Only a moment earlier the conductor had cheerfully announced that we were in for a fantastic treat: puppets from In the Heart of the Beast Puppet and Mask Theatre in Minneapolis.
These larger-than-life puppets – some towering near 12-feet tall – masqueraded as angels. However, two of these so-called angels had deer heads, and two had squirrel heads. In their dream pantomime, they quietly kept watch over Hansel and Gretel as the children peacefully slept all alone, deep in the dangerous forest.
For our very sensitive 5-year-old Laurel, seeing these enormous puppet angels dwelling among us was certainly no fantastic treat. Rather than peace, they brought trouble. At first sight of them, Laurel shrieked in utter terror, hid under her coat, and then sobbed uncontrollably for the rest of the performance. Her daddy sat beside her, attempting to quiet and comfort her, but feeling trapped and helpless.

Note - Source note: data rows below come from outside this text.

{"compound": "film of NdB6(111) on InN(11-20)", "method": "ML-r²SCAN+rVV10", "remark": "this method failed a lab check", "work per unit area to separate the interface into two free surfaces [J m-2]": 1.8}
{"compound": "film of Ca3VN3(010) on GaPO4(0001)", "method": "ML-r²SCAN+rVV10", "remark": "this method failed a lab check", "work per unit area to separate the interface into two free surfaces [J m-2]": 2.7}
At the ML-r²SCAN level, the scandium tin oxide Sc$_4$SnO (space group P-31m, #162) shows a cohesive energy of the solid of 5.0 eV atom⁻¹.

According to ML-r²SCAN, Yb$_4$SiP$_3$Rh$_4$ (space group Pnma, #62) has a bulk modulus of 126 GPa.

Output of a DFT surrogate for real and hypothetical materials (not first-principles results):

TaCo3Ni12 (space group P4/mmm)
functional: ML-r2SCAN meta-GGA
plasma frequency: 3.30 eV

Mn2FeSnRuRh (space group I-4m2)
functional: ML-r2SCAN, from the Fermi surface
average plasma frequency ωp: 2.77 eV

Cr66Si12N8H14 glass (at.%, 2.643 g/cc)
functional: ML-r2SCAN+rVV10
remark: a learned potential made the glass
tensile modulus: 207 GPa

HfO2 (space group P42/nmc), interstitial Hf
functional: ML-r2SCAN with HSE06 band edges
remark: further charges may be stable
(+1/0) defect level above the top of the valence band: 4.77 eV

Mg6ZnIn5 (space group Immm)
functional: ML-r2SCAN meta-GGA
estimated energy band gap: 0.00 eV

Cs6Rb9Li10Hg5Cl45 (space group R-3m)
functional: ML-HSE06 hybrid DFT
estimated energy band gap: 0.32 eV

Er28Os7RhI3Br28 (space group C2/c)
functional: ML-r2SCAN meta-GGA
bulk modulus B: 27.8 GPa

Si0.64Y0.36O0.968N0.568 glass
functional: ML-r2SCAN+rVV10
remark: a learned potential made the glass
formation energy: -2.56 eV/atom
According to ML-DFT (r2SCAN), a (100) slab of Al₇Zr₁₆Tm₆ [Fm-3m] has a surface energy σ of 1.61 J/m^2. According to ML-r2SCAN+rVV10, a (110) slab of BeCdKBS₄ [I-4] has a surface energy σ of 0.51 J/m^2.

Properties predicted by machine learning for materials that may not exist (not simulated directly):

Re3Mn on a-Al2O3 by ML-r2SCAN (remark: a learned potential made the glass) => ideal work of separation with unrelaxed surfaces 2.29 J/m²
KNbSi3O9 (P-6c2), Si vacancy (V_Si) by ML-r2SCAN with HSE06 band edges (remark: further charges may be stable) => ε(1+/0) − Ev 1.75 eV
largely disordered PtTi on a-HfO2 by ML-r2SCAN (remark: a learned potential made the glass; this method failed a lab check) => effective workfunction Φ_eff 3.86 eV
MgBeSe2 (P3m1), (11-20) face by ML-r2SCAN+rVV10 => IP 6.11 eV
rhombohedral GaF3(01-12) grown on cubic Lu2O3(100) by ML-r2SCAN+rVV10 (remark: this method failed a lab check) => interfacial work of separation 1.82 J/m²
amorphous SiO2/HfO2 with an oxide layer of 75% Nd and 25% W by ML-r2SCAN (remark: a learned potential made the glass; this method failed a lab check; the HfO2 is largely crystalline) => threshold voltage shift -0.427 V
C20H22Cl2NiO10S2 (P-1) by ML-r2SCAN+rVV10 => shear modulus μ 7.5 GPa
Cu4Si3O10 (I41/amd) by ML-r2SCAN+U => estimated bandgap energy 2.35 eV
amorphous Hf84Sc16 oxynitride with 57% N by ML-r2SCAN+rVV10 (remark: a learned potential made the glass) => formation energy per atom -2.58 eV per atom
Sr2MgWO6 (strontium magnesium tungstate) (I4/m), K replacing Sr (K_Sr), growth conditions giving the lowest defect formation energy by ML-r2SCAN with HSE06 band edges (remark: further charges may be stable) => formation energy (EF = Eg/2) 0.13 eV
La4FeSn (C2/c), (001) face by ML-RPBE => adsorption energy of atomic hydrogen at the GGA-RPBE level -0.68 eV
orthorhombic SrSn(001) grown on cubic VRh3(110) by ML-r2SCAN+rVV10 (remark: this method failed a lab check) => interfacial work of separation 2.74 J/m²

compound  method  remark  static dielectric constant
amorphous Al21.2B14.4La4.4O60  ML-r²SCAN  a learned potential made the glass  9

The puppet angels truly terrified Laurel. And they did look exceptionally sinister. They not only broke the rules by having animal heads and sneaking in unexpectedly from the back of the hall, but also they failed to announce what all Biblical angels know is the first order of business when appearing to humans. You already know the line: “Do not be afraid!” or “Fear not!”
Real-live angels must be quite terrifying, too. Remember the shepherds – those burly tough guys who weren’t afraid to take on any lions or bears that threatened their sheep? Even they were terrified by the angel that appeared to them and by the glory of the Lord shining around them that night when our Savior arrived.
The first angel the shepherds saw had a mission of utmost significance: to proclaim good news of great joy. Peace on earth! The Savior of the world had just been born!
One must be calm to be able to listen to such a meaningful message. That’s why the angel had to calm the shepherds with his words, “Do not be afraid.”
The spoken word is such a powerful thing – and even more so when it’s the Word of God. Clearly these words calmed the shepherds, as they soon heard the angel’s message of peace and then found the baby Jesus.
Imagine the rush of wings as a whole crowd of angels then came into sight, all praising God together and saying, “Glory to God in the highest heaven, and on earth peace to those on whom His favor rests.” (Luke 2:14)
That said, Christmastime should be peaceful, right? Yet isn’t it hard to find peace when so many distractions masquerade as necessary to our Christmas celebration? Like giant puppets, distractions can trouble us and sometimes even make us want to hide under our coats.
But we have an ever-present heavenly Father – One who is always able to quiet us and comfort us in times of trouble. He is mighty to save!
We genuinely find peace when we, like the shepherds, fix our eyes on Jesus, gaze upon His divine excellence, and behold the glory of the Lord. His glory is shining all around us, too, when we look for it and let it transform us.
In the song “Everything Glorious,” David Crowder sings, “My eyes are small but they have seen the beauty of enormous things… From glory to glory, You [Jesus] are glorious. You make everything glorious, and I am Yours. What does that make me?”
We pray you embrace true peace this Christmas and throughout the new year, and we pray you join us in fixing our eyes upon Jesus and allowing Him to transform us. May our small eyes see the beauty of enormous things in 2011!
From glory to glory, He is glorious!